What exactly is Tim Burton’s Alice In Wonderland? A remake? A sequel? A (shudder) reimagining? Pointless?
Why Burton didn’t just film the book is mystifying. Instead, we have a return-to-Wonderland scenario. Famous scenes are recreated or twisted into new versions, then randomly inserted into a new plot featuring an amnesiac teenage Alice trying to discover her muchness (possibly the limpest teenage self-discovery metaphor ever committed to celluloid). You can’t help being reminded of Spielberg’s Hook, and few people ever want reminding of that.
But hey, this is the route that Burton’s chosen to take, so let’s not be churlish and complain about what the movie isn’t, and just enjoy it for what it is, eh? That’s not as easy as you might think. Burton and Wonderland may sound on paper like a marriage made in heaven, but the result is disappointingly bland and half-baked.

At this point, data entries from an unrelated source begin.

Simulation summary

Q: What does PBE+U give for Ag3MnF6 (R-3)?
A: The total magnetic moment per atom is 0.4 μ_B/atom.

Task: estimate the PBE result for Sr₃TiRuO₇ (strontium titanium ruthenium oxide) (I4mm, #107) (same cell size and shape as Sr₃HfRuO₇) (remark: doubtful).
Answer: total magnetic moment per atom 0.2 μ_B/atom

Task: estimate the PBE+U result for Gd₃In₂As₄ (gadolinium indium arsenide) (Pnnm, #58).
Answer: total magnetic moment per atom 0.0 μ_B/atom

Task: estimate the BLYP result for cubic perovskite potassium manganese fluoride (Pm3̄m, #221) ((001) in-plane biaxial strain of -2%).
Answer: total magnetic moment per atom 0.0 μ_B/atom

Q: What does r2SCAN give for YMn₄Cu₃O₁₂ (yttrium manganese copper oxide) (Im3̄, #204)?
A: The total magnetic moment per atom is 0.8 μ_B/atom.
As measured, YMn4Cu3O12 (Im-3) has a saturation moment per atom of 0.47 μB.

Task: estimate the r2SCAN result for Ni4N (Pm-3m).
Answer: total magnetic moment per atom 0.4 μ_B/atom

Task: estimate the LDA result for the Pd-Fe compound Pd₃Fe (Pm3̄m, #221) (same cell size and shape as Ni₃Fe).
Answer: total magnetic moment per atom 0.9 μ_B/atom
In experiments on unstrained Pd3Fe (Cu3Au type, Pm-3m), the saturation moment per atom is 1 μB (approximate value).

Task: estimate the PBEsol result for TaMnB4 (Pmmm).
Answer: total magnetic moment per atom 0.0 μ_B/atom

Q: What does PBEsol give for BaMn₂P₂ (barium manganese phosphide) (I4/mmm, #139) (remark: not the ground state)?
A: The total magnetic moment per atom is 0.0 μ_B/atom.

Task: estimate the PBE result for SrCaCo2O4 (I4/mmm).
Answer: total magnetic moment per atom 0.5 μ_B/atom

Task: estimate the PBE result for the Co-Cu-Al compound Co₄Cu₃Al₇ (P3m1, #156) (under uniaxial strain of -1.6% in the [112̄0] direction).
Answer: total magnetic moment per atom 0.2 μ_B/atom

Q: What does revPBE give for YRu₃Si₂ (yttrium ruthenium silicide) (P6/mmm, #191) (same cell size and shape as YRu₃Al₂)?
A: The total magnetic moment per atom is 0.0 μ_B/atom.

Q: What does PBE give for BaVO₂S (Pmm2, #25) (under uniaxial strain of +2.25% in the [010] direction)?
A: The total magnetic moment per atom is 0.2 μ_B/atom.

Q: What does revTPSS give for BiRuV₂O₆ (bismuth ruthenium vanadium oxide) (R3, #146) (remark: not the ground state)?
A: The total magnetic moment per atom is 0.0 μ_B/atom.

Task: estimate the AM05 result for CuVSSe (Pmm2, #25) ((001) in-plane biaxial strain of -0.5%).
Answer: total magnetic moment per atom 0.5 μ_B/atom

Task: estimate the optB88-vdW result for FePS₃ (iron phosphorus trisulfide) (C2/m, #12) ((001) in-plane biaxial strain of -1.2%) (remark: not the ground state).
Answer: total magnetic moment per atom 0.0 μ_B/atom

Task: estimate the PBEsol result for the Mn-Fe-Co compound MnFe₆Co (P4/mmm, #123) ((001) in-plane biaxial strain of -1%).
Answer: total magnetic moment per atom 2.0 μ_B/atom

Q: What does PBE give for CoV₂C₂ (cobalt vanadium carbide) (Pnnm, #58)?
A: The total magnetic moment per atom is 0.0 μ_B/atom.

Q: What does PBE0 give for GdPtSb (gadolinium platinum antimonide) (F4̄3m, #216)?
A: The total magnetic moment per atom is 2.3 μ_B/atom.

Q: What does r2SCAN give for Sr4MnRe2O12 (R3m)?
A: The total magnetic moment per atom is 0.3 μ_B/atom.

Q: What does PBE give for fcc cobalt (at 10 GPa)?
A: The total magnetic moment per atom is 1.6 μ_B/atom.
As measured, Co (close-packed cubic, Fm-3m) at ambient pressure has a saturation moment per atom of 1.7 μB.

Task: estimate the LDA result for L21 MnPd₂Ge ((001) in-plane biaxial strain of +3%).
Answer: total magnetic moment per atom 1.0 μ_B/atom
As measured, unstrained MnPd2Ge (L2_1, Fm-3m) has a saturation moment per atom of 0.8 μB (additional phase present).

Q: What does rev-vdW-DF2 give for Mn₂Ge₂Se₃Te (Pm, #6)?
A: The total magnetic moment per atom is 1.2 μ_B/atom.

Task: estimate the PBEsol result for VNb2TaO8 (Cmm2).
Answer: total magnetic moment per atom 0.3 μ_B/atom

It looks stunning, for sure, even stripped of its cinematic 3D. There are some spirited performances from the support cast, stirring action sequences and some sublime CG work – and all the animal characters are animated with style and humour, especially the March Hare and the Cheshire Cat. But everything in the film is fighting for attention, and little, in the end, actually manages to make much of an impact. It’s a film stitched together from cameos and trailer highlights. The result is curiously unengaging.
It also feels like, having cast Depp as the Mad Hatter, Burton had to expand the role to fit his star. Unfortunately, the character is fleshed out to the point of flabbiness, becoming an action hero, a surrogate romantic lead and tragic survivor all at once. All of which makes him less, rather than more interesting. Alice, meanwhile, is a rather vapid heroine, with little sense of ongoing development, until she suddenly becomes a sword-wielding Amazon at the end.
Luckily both Queens, Red and White, liven things up. Anne Hathaway is just brilliant, channelling Disney’s animated heroines of the ’30s and ’40s, while Helena Bonham Carter shamelessly rips off Miranda Richardson’s Queenie in Blackadder II. But despite moments of Burton brilliance, overall the film is much of a muchness.
Extras:

An underwhelming bunch: just three six-minute featurettes on Alice, the effects and creating Wonderland. There’s some interesting behind-the-scenes footage on offer, but the interviews are fluffy and slight. Blu-ray folks, be aware you have a choice between the “double-play” edition (which includes a digital copy) and the “triple-play” one (which doesn’t).